Akademik Veri Yönetim Sistemi
Engineering Fracture Mechanics, cilt.333, 2026 (SCI-Expanded, Scopus)
Flow forming is an advanced metal forming technique that allows the production of thin-walled, axisymmetric components with high dimensional accuracy and mechanical integrity. However, because preforms are subjected to complex stress states and intense plastic deformation during forming, geometric distortions and ductile fractures can occur, especially at high reduction ratios. This study provides a detailed analysis of widely used uncoupled ductile damage models for predicting fracture behavior during the flow forming of Inconel 718 alloy. Fifteen damage criteria, including both single- and multi-parameter damage models, are calibrated using tensile tests for four different geometries representing varying stress states.

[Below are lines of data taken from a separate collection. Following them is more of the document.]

Relaxed structures from a DFT study of these cases:
- Rh (Fm-3m)
- pseudomorphic Rh on Cu(100)

They can include metastable forms and reference structures, such as a clean host or a free molecule. Learned potentials proposed many of the starting structures, and made any amorphous part.

Whole layers (Cu9Rh, net moment 0.9 μB), relaxed in r2SCAN+rVV10 with the first 2 atoms held:
10
Lattice="2.5177 0 0 0 2.5177 0 0 0 36.2" pbc="T T F"
Cu 0 0 2
Cu 1.259 1.259 3.78
Cu 0 0 5.568
Cu 1.259 1.259 7.354
Cu 0 0 9.136
Cu 1.259 1.259 10.919
Cu 0 0 12.7
Cu 1.259 1.259 14.478
Cu 0 0 16.268
Rh 1.259 1.259 18.205

Whole layers (Cu9Rh), relaxed in PBEsol with the first 2 atoms held:
10
Lattice="2.52 0 0 0 2.52 0 0 0 36.2326" pbc="T T F"
Cu 0 0 2.002
Cu 1.26 1.26 3.784
Cu 0 0 5.57
Cu 1.26 1.26 7.356
Cu 0 0 9.139
Cu 1.26 1.26 10.922
Cu 0 0 12.704
Cu 1.26 1.26 14.483
Cu 0 0 16.273
Rh 1.26 1.26 18.189

Whole layers (Cu9Rh, net moment 0.5 μB), relaxed in rev-vdW-DF2 with the first 2 atoms held:
10
Lattice="2.5511 0 0 0 2.5511 0 0 0 36.68" pbc="T T F"
Cu 0 0 2.026
Cu 1.276 1.276 3.83
Cu 0 0 5.64
Cu 1.276 1.276 7.448
Cu 0 0 9.253
Cu 1.276 1.276 11.058
Cu 0 0 12.863
Cu 1.276 1.276 14.664
Cu 0 0 16.475
Rh 1.276 1.276 18.411

Whole layers (Cu9Rh, net moment 0.7 μB), relaxed in RPBE with the first 2 atoms held:
10
Lattice="2.5973 0 0 0 2.5973 0 0 0 37.3439" pbc="T T F"
Cu 0 0 2.063
Cu 1.299 1.299 3.9
Cu 0 0 5.742
Cu 1.299 1.299 7.583
Cu 0 0 9.421
Cu 1.299 1.299 11.258
Cu 0 0 13.095
Cu 1.299 1.299 14.928
Cu 0 0 16.772
Rh 1.299 1.299 18.723

Whole layers (Cu9Rh2), relaxed in r2SCAN+rVV10 with the first 2 atoms held:
11
Lattice="2.5177 0 0 0 2.5177 0 0 0 36.2" pbc="T T F"
Cu 0 0 2
Cu 1.259 1.259 3.78
Cu 0 0 5.568
Cu 1.259 1.259 7.353
Cu 0 0 9.136
Cu 1.259 1.259 10.918
Cu 0 0 12.698
Cu 1.259 1.259 14.475
Cu 0 0 16.252
Rh 1.259 1.259 18.206
Rh 0 0 20.152

Whole layers (Cu9Rh2), relaxed in PBEsol with the first 2 atoms held:
11
Lattice="2.52 0 0 0 2.52 0 0 0 36.2326" pbc="T T F"
Cu 0 0 2.002
Cu 1.26 1.26 3.784
Cu 0 0 5.571
Cu 1.26 1.26 7.356
Cu 0 0 9.14
Cu 1.26 1.26 10.924
Cu 0 0 12.705
Cu 1.26 1.26 14.484
Cu 0 0 16.263
Rh 1.26 1.26 18.212
Rh 0 0 20.135

Whole layers (Cu9Rh2), relaxed in rev-vdW-DF2 with the first 2 atoms held:
11
Lattice="2.5511 0 0 0 2.5511 0 0 0 36.68" pbc="T T F"
Cu 0 0 2.026
Cu 1.276 1.276 3.83
Cu 0 0 5.64
Cu 1.276 1.276 7.447
Cu 0 0 9.252
Cu 1.276 1.276 11.058
Cu 0 0 12.861
Cu 1.276 1.276 14.661
Cu 0 0 16.46
Rh 1.276 1.276 18.422
Rh 0 0 20.354

Whole layers (Cu9Rh2), relaxed in RPBE with the first 2 atoms held:
11
Lattice="2.5973 0 0 0 2.5973 0 0 0 37.3439" pbc="T T F"
Cu 0 0 2.063
Cu 1.299 1.299 3.9
Cu 0 0 5.742
Cu 1.299 1.299 7.583
Cu 0 0 9.421
Cu 1.299 1.299 11.26
Cu 0 0 13.095
Cu 1.299 1.299 14.928
Cu 0 0 16.761
Rh 1.299 1.299 18.743
Rh 0 0 20.666

Whole layers (Cu9Rh3), relaxed in r2SCAN+rVV10 with the first 2 atoms held:
12
Lattice="2.5177 0 0 0 2.5177 0 0 0 36.2" pbc="T T F"
Cu 0 0 2
Cu 1.259 1.259 3.78
Cu 0 0 5.567
Cu 1.259 1.259 7.351
Cu 0 0 9.133
Cu 1.259 1.259 10.914
Cu 0 0 12.694
Cu 1.259 1.259 14.469
Cu 0.001 0.001 16.245
Rh 1.259 1.259 18.191
Rh 0 0 20.169
Rh 1.259 1.259 22.144

Whole layers (Cu9Rh3), relaxed in PBEsol with the first 2 atoms held:
12
Lattice="2.52 0 0 0 2.52 0 0 0 36.2326" pbc="T T F"
Cu 0 0 2.002
Cu 1.26 1.26 3.784
Cu 2.517 2.517 5.571
Cu 1.254 1.254 7.357
Cu 2.511 2.511 9.141
Cu 1.249 1.249 10.925
Cu 2.506 2.506 12.708
Cu 1.244 1.244 14.487
Cu 2.503 2.503 16.268
Rh 1.242 1.242 18.21
Rh 2.502 2.502 20.175
Rh 1.242 1.242 22.13

Whole layers (Cu9Rh3), relaxed in rev-vdW-DF2 with the first 2 atoms held:
12
Lattice="2.5511 0 0 0 2.5511 0 0 0 36.68" pbc="T T F"
Cu 0 0 2.026
Cu 1.276 1.276 3.83
Cu 0 0 5.64
Cu 1.276 1.276 7.448
Cu 0 0 9.255
Cu 1.276 1.276 11.061
Cu 0 0 12.866
Cu 1.276 1.276 14.666
Cu 0 0 16.467
Rh 1.276 1.276 18.422
Rh 0 0 20.394
Rh 1.276 1.276 22.361

Whole layers (Cu9Rh3), relaxed in RPBE with the first 2 atoms held:
12
Lattice="2.5973 0 0 0 2.5973 0 0 0 37.3439" pbc="T T F"
Cu 0 0 2.063
Cu 1.299 1.299 3.9
Cu 0 0 5.74
Cu 1.299 1.299 7.579
Cu 0.001 0.001 9.417
Cu 1.3 1.3 11.254
Cu 0.001 0.001 13.09
Cu 1.3 1.3 14.922
Cu 0.002 0.002 16.756
Rh 1.301 1.301 18.73
Rh 0.002 0.002 20.703
Rh 1.301 1.301 22.669

Whole layers (Cu9Rh, net moment 0.5 μB), relaxed in r2SCAN+rVV10 with the first 2 atoms held:
10
Lattice="2.5177 0 0 0 2.5177 0 0 0 36.2" pbc="T T F"
Cu 0 0 2
Cu 1.259 1.259 3.78
Cu 0 0 5.568
Cu 1.259 1.259 7.352
Cu 0 0 9.132
Cu 1.259 1.259 10.913
Cu 0 0 12.691
Cu 1.259 1.259 14.475
Rh 0 0 16.425
Cu 1.259 1.259 18.326

Whole layers (Cu9Rh), relaxed in PBEsol with the first 2 atoms held:
10
Lattice="2.52 0 0 0 2.52 0 0 0 36.2326" pbc="T T F"
Cu 0 0 2.002
Cu 1.26 1.26 3.784
Cu 0 0 5.571
Cu 1.26 1.26 7.357
Cu 0 0 9.139
Cu 1.26 1.26 10.922
Cu 0 0 12.702
Cu 1.26 1.26 14.489
Rh 0 0 16.424
Cu 1.26 1.26 18.307

Whole layers (Cu9Rh), relaxed in rev-vdW-DF2 with the first 2 atoms held:
10
Lattice="2.5511 0 0 0 2.5511 0 0 0 36.68" pbc="T T F"
Cu 0 0 2.026
Cu 1.276 1.276 3.83
Cu 0 0 5.64
Cu 1.276 1.276 7.448
Cu 0 0 9.252
Cu 1.276 1.276 11.056
Cu 0 0 12.857
Cu 1.276 1.276 14.664
Rh 0 0 16.613
Cu 1.276 1.276 18.518

Whole layers (Cu9Rh, net moment 0.2 μB), relaxed in RPBE with the first 2 atoms held:
10
Lattice="2.5973 0 0 0 2.5973 0 0 0 37.3439" pbc="T T F"
Cu 0 0 2.063
Cu 1.299 1.299 3.9
Cu 0 0 5.741
Cu 1.299 1.299 7.583
Cu 0 0 9.418
Cu 1.299 1.299 11.255
Cu 0 0 13.088
Cu 1.298 1.298 14.927
Rh 0 0 16.894
Cu 1.298 1.298 18.806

The models are implemented using a user-defined subroutine (VUSDFLD) in Abaqus/Explicit. The calibrated models are applied to both tensile tests and the flow forming process, with the results validated against experimental data. The findings indicate that the Ayada model provides more accurate damage predictions across all reduction ratios compared to other models, making it particularly suitable for the flow forming process. Furthermore, the influence of process parameters such as feed rate, revolution speed, feed ratio, and roller offset on formability and fracture initiation is investigated. The results underscore the crucial importance of selecting suitable process parameters and optimizing the forming process.